The new transaction consists of two series of notes – the $862.8 million Series 2017-2 and the $402.6 million Series 2017-3. The 2017-2 series includes a $750 million Class A tranche divided between a fixed Class A-1 series and a floating-rate Class A-2 bonds issue – each to be sized according to investor demand.
The deals have preliminary triple-A senior note ratings from Fitch Ratings and S&P Global Ratings. The Class A notes in each series carries 24.38% credit enhancement, which includes 11.5% subordination, 12% of overcollateralization and a 0.88% credit reserve.
The combined collateral for the 2017-2/2017-3 transactions have a principal balance of $20.6 billion, or an average of $6.25 million per dealership. The pool’s composition includes 92.6% in new vehicles, with the bulk of pool’s used cars (5%) financed through the trust’s partnership with used-car store chain AutoNation.
The floorplan receivables from dealers pay down Ford Motor Credit warehouse lines that nearly 3,300 franchised Ford dealers use primarily to finance new Ford and Lincoln vehicles on their lots. The vehicle loans from the trust are paid off with proceeds of the retail sales, or on a prescribed pay-down schedule should the vehicle remain in the dealer’s inventory beyond a certain period of time.

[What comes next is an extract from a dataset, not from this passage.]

At the ML-r2SCAN level, CsAcSiSe4 in No. 11 (at 300 K) shows an isotope-pure lattice thermal conductivity (LTC) of 0.50 W/mK. According to ML-r2SCAN+rVV10, a-TiON (38.5 at.% Ti, 30.8 at.% O and 30.8 at.% N) (remark: a learned potential made the glass) has a Young's modulus (Y) of 161 GPa. At the ML-r2SCAN level, largely disordered V3Pt on amorphous ZrO2 (remark: a learned potential made the glass) shows an unrelaxed interfacial separation energy per unit area of 3.81 J/m². According to ML-r2SCAN, ScMn2GeP in No. 107 has an estimated Eg of 0.00 eV. According to ML-r2SCAN, V2FeRh5(102) surface in No. 61 has a surface energy γ of 2.58 J/m². According to ML-r2SCAN+rVV10 with HSE06 band edges, a Se-on-Te antisite in ordered Sb2Se0.75Te2.25 in No. 2 (in the growth that favours it most) (remark: further charges may be stable) has a midgap formation energy of 0.04 eV. At the ML-r2SCAN with hybrid band edges level, amorphous Tm0.7Zn0.3O1.35 on monolayer WSe2 (remark: a learned potential made the glass; this method failed a lab check; 4f levels left out) shows a conduction band offset (CBO, Tm0.7Zn0.3O1.35 minus WSe2) of 1.82 eV. According to ML-r2SCAN with HSE06 band edges, interstitial O in Na8HfSi6O18 in No. 166 (in the growth that favours it most) (remark: further charges may be stable) has a midgap formation energy of 2.17 eV. At the ML-r2SCAN+U level, SrV2F12 in No. 15 shows a formation energy from the elements of -3.12 eV/atom. According to ML-r2SCAN, Ca2VO4Br in Pbcm has a high-frequency relative permittivity of 3.49. According to ML-r2SCAN+rVV10, P4/mmm MnIr(101) on P-3m1 Sm2O2Se(01-11) (remark: this method failed a lab check) has a work of interfacial separation of 1.57 J/m². According to ML-r2SCAN+rVV10, the (01-12) surface of K2O in P-3m1 has a VBM depth below vacuum of 2.04 eV. At the ML-r2SCAN level, Ag8Ga7SbO16 in No. 1 shows a B0 of 82 GPa. At the ML-r2SCAN, quasi-harmonic to first order level, CrW2O6 in No. 136 shows a mean linear thermal expansion coefficient at 300 K from r2SCAN of 3.7 ×10⁻⁶ K⁻¹. According to ML-HSE06+SOC, the In0.75Al0.25P/GaAs0.875Sb0.125 interface, pseudomorphic on InP(110) (remark: this method failed a lab check) has a conduction band step from In0.75Al0.25P to GaAs0.875Sb0.125 of -0.48 eV. According to ML-r2SCAN+rVV10, single-layer ZrS3 contacted by Mo(111) has an unrelaxed separation energy per unit area of 5.17 J/m². At the ML-r2SCAN+U level, CdV2F10 in C2 shows an average electron effective mass of 17.1 mₑ. At the ML-HSE06 level, Li2CuBr4 in No. 74 shows an estimated Eg of 1.76 eV. At the ML model of a dielectric-dependent hybrid+SOC level, the SrGeO3/NaSbO3 interface, pseudomorphic on SrTiO3(001) (remark: this method failed a lab check) shows a conduction band step from SrGeO3 to NaSbO3 of 0.26 eV. At the ML-RPBE level, BaSr5Ca2Zn(010) surface in No. 63 shows an Ead of N using RPBE of -1.24 eV. At the ML model of a dielectric-dependent hybrid+SOC level, the LaAl0.75Ga0.25O3/KTa0.75Nb0.25O3 interface, pseudomorphic on Ba0.5Sr0.5TiO3(001) (remark: this method failed a lab check) shows a conduction band step from LaAl0.75Ga0.25O3 to KTa0.75Nb0.25O3 of -2.27 eV. According to ML-HSEsol, CsPb26S26Br in P1 has an estimated Eg of 1.40 eV. According to ML-HSE06+SOC, the AlSb/In0.1875Al0.8125Sb interface, pseudomorphic on AlAs0.375P0.625(001) (remark: this method failed a lab check) has a valence band step from In0.1875Al0.8125Sb to AlSb of -0.13 eV. According to ML-r2SCAN, AgCrPdP2 in No. 129 has an unscreened plasma frequency of 3.37 eV.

The latest deal pushes the industrywide ABS volume for dealer inventory financing past $8.5 billion, the highest mark since 2014 for the captive-finance arms of Ford, GM Financial, Ally Financial, Nissan Motor Acceptance Corp. and Daimler AG.
Fitch reports that Ford's floorplan trust’s existing deals (which total $11.2 billion in 144A and public-term securitizations) continue to perform well despite slowing sales and rising inventory levels.
The monthly repayment rate of dealers – a gauge into new-car sales performance and how well dealers are churning their inventory – remains stable at approximately 39% (far above the 25% three-month average trigger rate that would require additional credit enhancement on the senior notes.) The monthly average MPR rate average 44.6% in 2015, the last time it exceeded 40%. Ford previously experienced peak post-crisis repayment levels between 44.3% (2009) and 48.1% (2011).
Ford has reduced the levels of vehicles sitting in a dealership more than 120 days to 25.8% from 27.9% a year ago. The percentage unsold past 270 days represents 5.1% of the pool balance, down from 5.8% year ago. Fitch notes that is “in line” with pre-2015 levels and “represents a return to more normalized sales and inventory levels.”
Ford has also increased the number of dealers in its lowest-risk, Group 1 credit tier group; it now comprises 89.8% of the receivables, vs. 85.2% in June 2016.
MPR rates have fallen for some floorplan issuers such as GM and Ally, partly due to a pileup of inventory as sales slowed and dealerships received advanced delivery of vehicles in order to accommodate planned factory downtime in the summer (either for maintenance needs or for plans to convert plants for assembly to different models).
The weighted average spread over the prime rate for dealers in the transaction was 1.32% through June 30, 2017 for the trust.